▶ [PAGE EXTRACT]:
Looks like the Sox bullpen can get the job done…

Game 6 isn’t going to be remembered for some spectacular, unbelievable feat like Curt Schilling’s bloody sock of 2004, or Pedro’s six innings of hitless relief in 1999. Josh Beckett pitched through five laborious innings, but with his lack of perfection, it was pretty damn good for what it’s worth. Everyone is so proud of him, or everyone should be. After starting out rough for the Sox this post season, he really turned it around for this start giving up only four hits (two of them home runs: one to BJ Upton, and one to Jason Bartlett). Stupid TBS decided to have a power problem that forced me to endure 15 minutes of ‘The Steve Harvey Show’. Watching it on gameday just isn’t the same, no matter how fancy they try and make it.I’m hoping that TBS is forbidden from further broadcasting crucial MLB games. The early deficit was no problem for the Red Sox. The RBI machine, Kevin Youkilis belted a solo home run in the top of the second inning to even it up. Barlett’s throwing error proved crucial once again when it allowed Dustin Pedroia to get on base in the next inning. Big Papi then hit a double putting runners on second and third for Kevin Youkilis. Kevin Youkilis grounded into a fielder’s choice, but it did score Dustin Pedroia. Youk always does his job doesn’t he? Now, after going 0-for-14 in this ALCS, I knew it was time for Jason Varitek. When he got up to the plate in the sixth inning (was it?) I knew. I don’t even know how, but I knew. I didn’t have a single doubt in my mind. I called his shot, placement and everything. And it was our captain that broke the tie. It was then an RBI single by David Ortiz that gave us a much needed insurance run. Not that any lead was at all comfortable.

I knew that Terry Francona would do some kind of combination with Okajima, Masterson and Papelbon. It would either be M.O.P. (mop ‘em up!) or O.M.P (Oh my Papelbon!!!). Okajima, once again, came through for us as that “hero in the dark” and with eight outs to go, it seemed like the Rays were in a similar situation that the Sox were in only two nights ago, with a much smaller deficit. But it was the Red Sox bullpen that was able to hold onto it. I swear, Terry Francona loves Justin Masterson, but who wouldn’t? He was in AA early this year and now he’s our eighth inning man? Even though he got two men on quickly, John Farrell came out and calmed him down, and Masterson was all strikes from there! Jonathan Papelbon came in and pitched a solid ninth, but you could tell he didn’t have his normal stuff when his fastball peaked at 93 mph. It worked though! And now, once again, it’s time for game 7.

▶ [WORK TO BE COMPLETED]:
In one to three sentences, explain why the writer of the text on Game 6 had to sit through 15 minutes of "The Steve Harvey Show".

▶ [RECORDS]:
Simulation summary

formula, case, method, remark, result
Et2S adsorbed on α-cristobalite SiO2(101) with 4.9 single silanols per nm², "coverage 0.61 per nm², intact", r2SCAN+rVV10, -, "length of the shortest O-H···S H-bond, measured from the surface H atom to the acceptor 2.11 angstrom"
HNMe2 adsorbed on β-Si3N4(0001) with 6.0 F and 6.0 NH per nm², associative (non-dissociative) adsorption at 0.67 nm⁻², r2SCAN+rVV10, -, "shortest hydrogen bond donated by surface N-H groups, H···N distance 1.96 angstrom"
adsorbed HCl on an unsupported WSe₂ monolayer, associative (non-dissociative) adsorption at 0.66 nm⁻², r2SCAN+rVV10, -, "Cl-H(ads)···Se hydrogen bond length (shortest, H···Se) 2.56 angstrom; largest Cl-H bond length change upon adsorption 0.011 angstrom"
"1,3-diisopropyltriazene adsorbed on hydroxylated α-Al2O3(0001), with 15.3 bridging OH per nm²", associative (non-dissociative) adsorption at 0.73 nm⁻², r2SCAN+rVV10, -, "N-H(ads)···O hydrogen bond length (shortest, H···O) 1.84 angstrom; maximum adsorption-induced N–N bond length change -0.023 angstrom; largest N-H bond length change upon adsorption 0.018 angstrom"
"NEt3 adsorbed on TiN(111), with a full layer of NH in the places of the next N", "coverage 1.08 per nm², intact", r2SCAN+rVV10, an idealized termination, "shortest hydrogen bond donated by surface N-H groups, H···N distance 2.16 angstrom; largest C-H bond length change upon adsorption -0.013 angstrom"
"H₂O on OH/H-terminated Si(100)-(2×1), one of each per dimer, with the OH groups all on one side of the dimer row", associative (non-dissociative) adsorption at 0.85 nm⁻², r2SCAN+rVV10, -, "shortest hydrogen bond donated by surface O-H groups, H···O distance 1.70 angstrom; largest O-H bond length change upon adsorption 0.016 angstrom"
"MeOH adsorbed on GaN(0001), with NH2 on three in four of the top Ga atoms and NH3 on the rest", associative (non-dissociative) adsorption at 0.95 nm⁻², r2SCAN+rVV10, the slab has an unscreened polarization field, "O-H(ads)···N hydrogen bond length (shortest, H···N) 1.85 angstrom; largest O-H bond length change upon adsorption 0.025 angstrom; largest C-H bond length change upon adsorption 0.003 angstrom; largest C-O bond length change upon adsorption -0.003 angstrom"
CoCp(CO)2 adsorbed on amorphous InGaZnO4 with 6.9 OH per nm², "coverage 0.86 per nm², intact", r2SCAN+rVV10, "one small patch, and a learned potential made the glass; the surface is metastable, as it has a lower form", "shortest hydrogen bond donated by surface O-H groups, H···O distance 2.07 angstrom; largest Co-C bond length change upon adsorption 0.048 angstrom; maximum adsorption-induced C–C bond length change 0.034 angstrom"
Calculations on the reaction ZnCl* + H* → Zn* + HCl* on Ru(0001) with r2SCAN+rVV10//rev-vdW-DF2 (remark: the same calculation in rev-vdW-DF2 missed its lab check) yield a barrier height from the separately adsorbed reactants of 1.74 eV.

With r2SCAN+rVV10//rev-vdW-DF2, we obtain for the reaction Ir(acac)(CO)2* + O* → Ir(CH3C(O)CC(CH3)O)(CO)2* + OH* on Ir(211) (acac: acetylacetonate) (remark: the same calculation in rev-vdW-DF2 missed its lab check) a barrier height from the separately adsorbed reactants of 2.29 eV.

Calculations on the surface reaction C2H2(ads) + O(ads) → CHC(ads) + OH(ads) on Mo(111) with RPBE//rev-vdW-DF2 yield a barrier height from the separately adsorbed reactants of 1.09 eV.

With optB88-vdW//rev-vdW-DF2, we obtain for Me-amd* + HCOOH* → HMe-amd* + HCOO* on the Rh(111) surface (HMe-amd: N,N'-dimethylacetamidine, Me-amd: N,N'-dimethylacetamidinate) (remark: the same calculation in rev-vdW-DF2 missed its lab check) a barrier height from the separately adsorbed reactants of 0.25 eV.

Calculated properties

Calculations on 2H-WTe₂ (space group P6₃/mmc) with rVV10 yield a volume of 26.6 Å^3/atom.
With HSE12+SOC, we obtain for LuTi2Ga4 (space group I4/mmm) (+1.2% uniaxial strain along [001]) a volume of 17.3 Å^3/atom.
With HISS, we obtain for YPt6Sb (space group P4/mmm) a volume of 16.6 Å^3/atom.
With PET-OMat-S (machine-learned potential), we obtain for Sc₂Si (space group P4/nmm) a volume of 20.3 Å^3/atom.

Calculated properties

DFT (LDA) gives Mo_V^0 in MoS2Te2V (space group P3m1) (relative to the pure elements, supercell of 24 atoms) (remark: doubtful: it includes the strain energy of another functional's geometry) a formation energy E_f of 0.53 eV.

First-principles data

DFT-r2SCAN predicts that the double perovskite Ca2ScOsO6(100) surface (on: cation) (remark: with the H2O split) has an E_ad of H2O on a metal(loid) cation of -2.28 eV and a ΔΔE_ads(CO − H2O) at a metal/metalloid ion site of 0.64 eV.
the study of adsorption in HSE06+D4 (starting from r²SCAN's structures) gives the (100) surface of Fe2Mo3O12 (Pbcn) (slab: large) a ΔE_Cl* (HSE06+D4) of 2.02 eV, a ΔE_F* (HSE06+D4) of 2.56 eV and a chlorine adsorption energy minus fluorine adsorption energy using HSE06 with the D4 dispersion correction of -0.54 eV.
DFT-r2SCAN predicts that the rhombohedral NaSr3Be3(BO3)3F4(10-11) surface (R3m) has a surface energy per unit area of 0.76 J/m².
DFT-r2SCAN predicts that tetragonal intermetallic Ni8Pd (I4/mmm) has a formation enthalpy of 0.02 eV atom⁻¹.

▶ [TASK RESULT]:
TBS had a power problem, and this forced the writer to endure 15 minutes of "The Steve Harvey Show".